Thursday, September 13, 2007

Nihilist Sculpture Project Nears Completion

While attempting to find the footing from which to begin the critical discussion of the photo-set posted in my last couple of entries and the subsequent future of the Miss Claustrophobia project, I realized that this would probably be a good time to (give the reader a bit of a break from this singular subject and) fill in some helpful gaps of information on similar/ somewhat/ arguably interconnected projects. Therefore, I feel that before proceeding I should reprint a press-release that I wrote several months ago for The Asbjorn Poetry and Arts Collective that has yet to appear on this particular blog. If you are having a hard time gethering how this article relates to the projects that I've been discussing lately (other than explaining names haphazardly dropped in prior installments) keep reading in the future, the conceptual connections should become more apparent.

PHOENIX, Arizona-

Chris Castle, a nihilist performance artist based at ASU's West Campus, braces for controversy as he proposes plans for a post-modern sculptural work constructed entirely from green Bible pamphlets handed out around campus by trench coat-wearing evangelicals.

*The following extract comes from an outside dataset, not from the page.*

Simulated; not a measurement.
{"formula": "SrAlF6", "space_group": "R-3m", "property": "plasma frequency and Fermi velocity", "method": {"name": "r²SCAN", "program": "The DFT code and BoltzTraP2 26.3.1", "known_error": "In our tests on 28 metals, its plasma frequencies missed the measured ones by 13% in the median and were mostly too high, most of all in the magnets Fe and FeSn, at 1.7 and 2.6 times the measured."}, "notes": ["BoltzTraP2 interpolated the bands from 688 irreducible k-points. The sums over the Fermi surface are at 300 K, without spin–orbit coupling. The plasma frequency is Drude's, unscreened. All electrons are taken to have one mean free path λ, which isn't calculated. Correlations that make electrons heavier are left out.", "These are the figures of the magnetic order that is given, and can change much with that order.", "The remaining notes are on the crystal's structure and ground state.", "r²SCAN can give a metal moments that are too large, or that the real one lacks, and can choose the wrong order."], "caution": "The crystal's structure or ground state is in some doubt; see the notes after the results.", "structure": {"cell": {"a": 6.955, "c": 6.902}, "sites": [["Sr", "3a", 0, 0, 0], ["Al", "3b", 0, 0, 0.5], ["F", "18h", 0.1184, 0.8816, 0.6577]], "relaxed_in": "r²SCAN", "starting_structure": "a calculated one from the Alexandria database"}, "values": {"plasma_frequency_eV": 1.12, "rms_fermi_velocity_1e5_m_per_s": 1.06, "resistivity_times_mean_free_path_1e-16_ohm_m2": 51.6, "lowest_plasma_frequency_eV": 0.51, "highest_plasma_frequency_eV": 1.33, "resistivity_times_mean_free_path_along_best_axis_1e-16_ohm_m2": 38.7, "resistivity_times_mean_free_path_along_worst_axis_1e-16_ohm_m2": 156, "spin_polarisation_of_current_percent": -100}, "ground_state": {"method": "r²SCAN", "program": "dft", "energy_above_hull_meV_per_atom": 94, "magnetic_order": "ferromagnetic", "kind_of_order_is_decided_in_this_method": false}, "notes_on_the_results": {"notes": ["The plasma frequency is 1.33 eV in the ab plane and 0.51 along c, with a root mean square of 1.12.", "The resistivity times λ is 38.7 × 10⁻¹⁶ Ω m² in the ab plane and 156 along c, with a harmonic mean of 51.6.", "The mean plasma frequency is 0.00 eV for the majority spin and 1.12 eV for the minority spin, which add in squares. In these sums the two spins have 0.00 and 0.52 states per eV and atom. With one relaxation time, the current's spin polarisation is 100%, in favour of the minority spin.", "The remaining notes are on the crystal's structure and ground state.", "The magnetic order is undecided, since the lowest states are too close to rank with confidence.", "The crystal's carriers and moments are those of holes in its anions' p bands. A functional without exact exchange spreads such holes too far, and so can a hybrid on the same symmetric structure. A real crystal would probably trap them, on single anions or in bonds between two, and not be a magnetic metal."]}, "run_times": {"this_property": ["r²SCAN single point with band energies, 5 runs (8 atoms, 1,024 k-points, spin-polarised): from 10 s (bands at 116 k-points) to 15 s (bands at 320 k-points) on 16 vCPUs (AMD EPYC), summing to 65 s.", "BoltzTraP2, band interpolation and Boltzmann transport, 3 runs (8 atoms, 5 bands): from 3 s (116 irreducible k-points) to 5 s (688 irreducible k-points) on 4 vCPUs (AMD EPYC), summing to 12 s.", "Together these used 18 vCPU-minutes."]}}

Castle, a founding member of the Asbjorn Poetry and Arts Collective, is a notorious individual in the local post-modern art community. His past projects have included performance installments on themes that blur the lines between representation and reality. With this project, he is taking his stab at an age-old question. "We're all so wrapped up in the insignificant aspects of our 'lives' that we fail to see the meaning, though the 'meaning' of our 'lives' may be just that there isn't one at all." This piece will be constructed of green-covered copies of the New Testament that have been distributed in throughout campus by an evangelical organization. As for the shape that the sculpture will take, Castle says, "I keep thinking of this Belle and Sebastian song… where they're talking about life-size sculptures of the Velvet Underground… but I don't have enough bibles for that. It will assume shape based more on my latent insecurities, hopes, dreams, loss of faith, all of this." He says that the project was inspired by "the lack of inspiration.. inspired by my own despondence, how little inspiration there really is." He proceeds to discuss the art of William Shatner, and compares his project to a particular song - "the first line of the song is 'live like you're gonna die. Cuz you're gonna.'"

When it comes to the scope of the sculpture project, Castle claims that "there will be random displays of the work in places where its meaning is most needed and most often ignored. Perhaps at the Greyhound bus station, a busy street-corner, shopping mall, or freeway off-ramp." He says that the green Bibles provide an ideal medium for bringing his concept to life for a myriad of reasons. "Green, like money, is a symbol of decadence, and how the living are made to service the unliving. The bible is an empty text full of wives tales. They mean nothing, yet to some, everything. Plus, they were free. I dropped the last of my paycheck on Jack-in-the-Box tacos."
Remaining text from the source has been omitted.